LMIA Jobs in Canada: Requested vs Approved LMIA Explained
If you are searching for work in Canada from abroad, you will keep running into the term "LMIA." This guide explains what an LMIA is, and why a job listing marked "LMIA requested" is not the same as one marked "LMIA approved."
What an LMIA actually is
An LMIA — a Labour Market Impact Assessment — is a document a Canadian employer may need to hire a foreign worker. The employer applies to Employment and Social Development Canada, not to you. A positive LMIA is essentially the government's confirmation that hiring a foreign worker for that role should not negatively affect the Canadian labour market, usually because the employer could not find a suitable citizen or permanent resident.
LMIAs sit inside the Temporary Foreign Worker Program (TFWP). Not every job needs one: many positions are hired through the International Mobility Program (IMP), which is LMIA-exempt. So "LMIA job" really means a job where the employer intends to go through the LMIA route to hire someone from outside Canada.
One point worth being clear on from the start: the LMIA is the employer's responsibility and the employer's cost. It is not something you buy, and a legitimate employer will not ask you to pay for it. More on that below.
"Requested" vs "approved" — the distinction that trips people up
When you browse LMIA jobs on job boards, you will often see two very different labels, and confusing them wastes a lot of time.

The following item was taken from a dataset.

# Predictions of a model fitted to DFT for known or invented materials

ML-r2SCAN with HSE06 band edges gives Cl at the S position (Cl_S) in AuGaS2 (Cc, monoclinic) (in the growth that favours it most) (remark: further charges may be stable) a defect formation energy E^f for a mid-gap Fermi level of 1.59 eV. ML-r2SCAN with HSE06 band edges predicts that Y at the Zn position (Y_Zn) in As2O8SrZn2 (P2_1/c, monoclinic) (in the growth that favours it most) (remark: further charges may be stable) has a defect formation energy E^f for a mid-gap Fermi level of 0.79 eV. ML-r2SCAN with HSE06 band edges predicts that O at the P position (O_P) in ruthenium tetraphosphide (P-1, triclinic) (in the growth that favours it most) (remark: further charges may be stable) has a defect formation energy E^f for a mid-gap Fermi level of 2.28 eV. ML-r2SCAN with HSE06 band edges gives W at the Nb position (W_Nb) in lutetium niobate (I4_1/a, tetragonal) (in the growth that favours it most) (remark: further charges may be stable) a defect formation energy E^f for a mid-gap Fermi level of -1.18 eV. ML-r2SCAN+rVV10 with HSE06 band edges gives S on Si's site in Bi2SiS5 (P212121) (in the growth that favours it most) (remark: further charges may be stable) a defect formation energy E^f for a mid-gap Fermi level of 1.66 eV. an ML model of the study of a defect (r2SCAN+rVV10, against HSE06's band edges, with one trapped carrier's self-interaction removed) gives Cu at the H position (Cu_H) in HSSm (P6_3/mmc, hexagonal) (remark: further charges may be stable) a defect formation energy at mid-gap under the most favorable growth conditions of 1.15 eV. ML-r2SCAN with HSE06 band edges predicts that Br at the S position (Br_S) in As5Cs5S15Sn2 (P2_1, monoclinic) (in the growth that favours it most) (remark: further charges may be stable) has a defect formation energy E^f for a mid-gap Fermi level of 0.97 eV. ML-r2SCAN+rVV10 with HSE06 band edges gives a Lu vacancy defect (Vac_Lu) in BrLuO4W (P4/nmm, tetragonal) (in the growth that favours it most) (remark: further charges may be stable) a defect formation energy E^f for a mid-gap Fermi level of 3.97 eV. ML-r2SCAN+rVV10 with HSE06 band edges predicts that Er at the La position (Er_La) in Bi4Cu3La3 (I-43d, cubic) (in the growth that favours it most) (remark: further charges may be stable) has a defect formation energy E^f for a mid-gap Fermi level of 0.23 eV. ML-r2SCAN with HSE06 band edges predicts that S on O's site in LaAlO3 (R-3c) (in the growth that favours it most) (remark: further charges may be stable) has a defect formation energy E^f for a mid-gap Fermi level of 3.21 eV. an ML model of the study of a defect (r2SCAN, against HSE06's band edges) gives an Al interstitial defect (Al_i) in BaO5Sr2Ti (Immm, orthorhombic) (remark: further charges may be stable) a defect formation energy at mid-gap under the most favorable growth conditions of -0.64 eV. ML-r2SCAN with HSE06 band edges predicts that O on F's site in Ba5V3O12F (P63/m) (in the growth that favours it most) (remark: further charges may be stable) has a defect formation energy E^f for a mid-gap Fermi level of 0.48 eV. ML-r2SCAN with HSE06 band edges gives a Cu interstitial defect (Cu_i) in RhSeY (P2_13, cubic) (in the growth that favours it most) (remark: further charges may be stable) a defect formation energy E^f for a mid-gap Fermi level of 1.50 eV. ML-r2SCAN+rVV10 with HSE06 band edges predicts that Co at the Sb position (Co_Sb) in As3Ga4Sb (P-43m, cubic) (in the growth that favours it most) (remark: further charges may be stable) has a defect formation energy E^f for a mid-gap Fermi level of 1.64 eV. ML-r2SCAN with HSE06 band edges predicts that F at the O position (F_O) in Hf3O8Sn (P2, monoclinic) (in the growth that favours it most) (remark: further charges may be stable) has a defect formation energy E^f for a mid-gap Fermi level of -0.19 eV. ML-r2SCAN with HSE06 band edges predicts that Se at the P position (Se_P) in Ag3P6Si3Sn2 (I-43m, cubic) (in the growth that favours it most) (remark: further charges may be stable) has a defect formation energy E^f for a mid-gap Fermi level of 1.26 eV.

- LMIA requested (or "LMIA pending"): The employer says they are willing to apply for an LMIA, or has an application in progress, but nothing has been granted yet. There is no guarantee the assessment will come back positive.
- LMIA approved (positive LMIA): The government has already issued a positive assessment for that position. This is much further along and generally more reliable — though a specific offer still needs to match the approved LMIA.
An "approved" listing tends to be the stronger signal, but even then you still need to apply, be selected by the employer, and then apply separately for your own work permit. Approval of the employer's LMIA is not approval of you.
From LMIA to actually working in Canada
A positive LMIA is one step, not the finish line. In most cases the sequence looks like this: the employer gets a positive LMIA, gives you a copy plus a job offer, and then you apply to Immigration, Refugees and Citizenship Canada for a work permit. Each stage has its own requirements and can be refused on its own merits.
Because of that, it helps to understand the broader system of work permits before you build your plans around a single listing. A job offer backed by an LMIA can also, in some cases, support a permanent-residence application — for example it may add points in Express Entry, and several provincial nominee programs have streams tied to a Canadian job offer. Whether extra points apply, and how many, depends on the program and can change, so confirm the current rules on the official Government of Canada immigration website (canada.ca) rather than relying on figures you see repeated on forums.
If you want to see roughly where you stand for Express Entry, you can experiment with a CRS calculator — but treat the result as an estimate, not a decision.
Where to look for real LMIA jobs
Canada's Job Bank (jobbank.gc.ca) is the government's own job site and a sensible starting point, partly because employers hiring through the TFWP are generally expected to advertise there. You can also find openings on mainstream job boards and directly on company career pages. Our own listings of jobs in Canada and jobs for foreign workers are meant as a starting point for your own research, not a substitute for the official sources.
Roles are described using the National Occupational Classification (NOC), which sorts jobs into TEER categories. Knowing your NOC and TEER level helps you read listings and understand which immigration pathways a job might connect to. Because the classification is updated periodically, check the current NOC on canada.ca rather than relying on an older version.
Protecting yourself from job and LMIA scams
This is the part that matters most, because fraud in this space is common and expensive. Keep these points in mind:
- A legitimate Canadian employer never charges you to hire you, and never charges you for an LMIA. The employer pays the government fee, not the worker.
- Selling a job offer or an LMIA is illegal. If someone offers to "sell you an LMIA" or a guaranteed job for a fee, that is a scam and possibly a crime — walk away.
- A job offer — even a real one — does not guarantee a work permit or permanent residence. Anyone promising guaranteed approval is not being honest.
- Be cautious with anyone pressuring you to pay quickly, pay in crypto or gift cards, or sign before you have read the paperwork.
When in doubt, verify the employer independently and check the current guidance on canada.ca. Slowing down is almost always the right move.
Frequently asked questions
Does an approved LMIA mean I have a job? No. An approved LMIA belongs to the employer and the position, not to you. You still have to be hired for that role and then apply for your own work permit, which can be refused separately.
Can I pay an employer or agent to get an LMIA? No. It is illegal to sell an LMIA or a job offer, and legitimate employers cover the LMIA cost themselves. Any request for payment in exchange for an LMIA is a red flag.
Is IRCC.com the government, or can you find me a job? No on both counts. IRCC.com is an independent information website. We are not the Government of Canada, we are not affiliated with or endorsed by it, and we do not provide immigration advice or job placement. We cannot issue LMIAs or work permits. For official information and applications, always use canada.ca.